You must download pika from RabbitMQ to run these examples. You can also download a Python version of another AMPQ protocol. Check that pika is working by executing the tests that the pika website recommends before running the examples given here.

Example 1

This simple example has two virtual machines, each with one process. One process publishes a stream that it generates and the other process subscribes to that stream. Run the publisher on one computer and the subscriber on another computer; first, make sure that the tests recommended for pika are working on your computers. You can also run the publisher and subscriber on different terminal shells of a single computer.

This example is similar to example 1 of Multiprocess Examples. The code for the multiprocess and distributed cases are similar.
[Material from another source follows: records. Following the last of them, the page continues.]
| Formula | Case | Method | Remark | ΔrH(298 K) [eV] |
|---|---|---|---|---|
| reaction Ir(acac)(CO)2(g) + 3 O3(g) → Ir(s) + 7 CO(g) + 7/2 H2(g) + 3 O2(g) | acac: acetylacetonate | CCSD(T) with measured sublimation enthalpies | - | -5.62 |
| the reaction Ru(acac)3(g) + 3/2 Al(CH3)3(g) → Ru(s) + 3/2 Al(acac)(CH3)2(g) + 15/4 C2H4(g) + 3/2 CO2(g) | acac: acetylacetonate | ωB97M-V with measured sublimation enthalpies | this method missed its lab check | -2.05 |
| net reaction MoI4(gas) + 2 CH3OH(gas) → Mo(solid) + 2 HCHO(gas) + 4 HI(gas) | - | ωB97M(2) with measured sublimation enthalpies | the same calculation in ωB97M-V missed its lab check | 2.34 |
| conversion of RhH(PF3)4(g) + 2 H2O2(g) into elemental Rh(s) + 4 POF3(g) + 5/2 H2(g) | - | ωB97M-V with measured sublimation enthalpies | this method missed its lab check | -7.30 |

## ordered CdS0.2Te0.8(11-20) (R3m), 6.9 Å film
PBE+D3 results
calculated Eg (direct): 1.519 eV

## TiTaCN (R3m)
PBEsol results
N(E) within ~0.2 eV of EF: 0.327 states/eV per atom
average band velocity magnitude at EF: 6.820 10⁵ m/s

## Ta2Nb2C3 (R3m), neutral C vacancy (V(C)) (site 3 of 3), 28-atom cell
PBE results
N(E) within ~0.4 eV of EF: 0.384 states/eV per atom

## Pt7PdGeSi7 (Pm), neutral Pt vacancy (V(Pt)) (site 1 of 7), 32-atom cell
PBEsol results
average outward movement of the atoms coordinating the defect site: -0.112 Å
greatest distance moved by any host atom: 0.364 Å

The differences are that (1) the processes in the distributed case are distributed processes whereas in the multiprocess case they are shared memory processes, and (2) in the distributed case, the sending process publishes a stream to which the receiving process subscribes whereas in the multiprocess case, the sending and receiving stream are connected through shared memory.

The publication is called ‘copy_of_source_list’ in this example, with the publisher specifying:

publishers=[(proc_0, 'out', 'copy_of_source_list')])

and the subscriber specifying

subscribers=[(proc_1, 'in', 'copy_of_source_list')])

The code for VM_0, the publisher

def single_process_publisher():
    source_list = range(10)
    def source(out_stream):
        return source_list_to_stream(
            source_list, out_stream, time_interval=0.2)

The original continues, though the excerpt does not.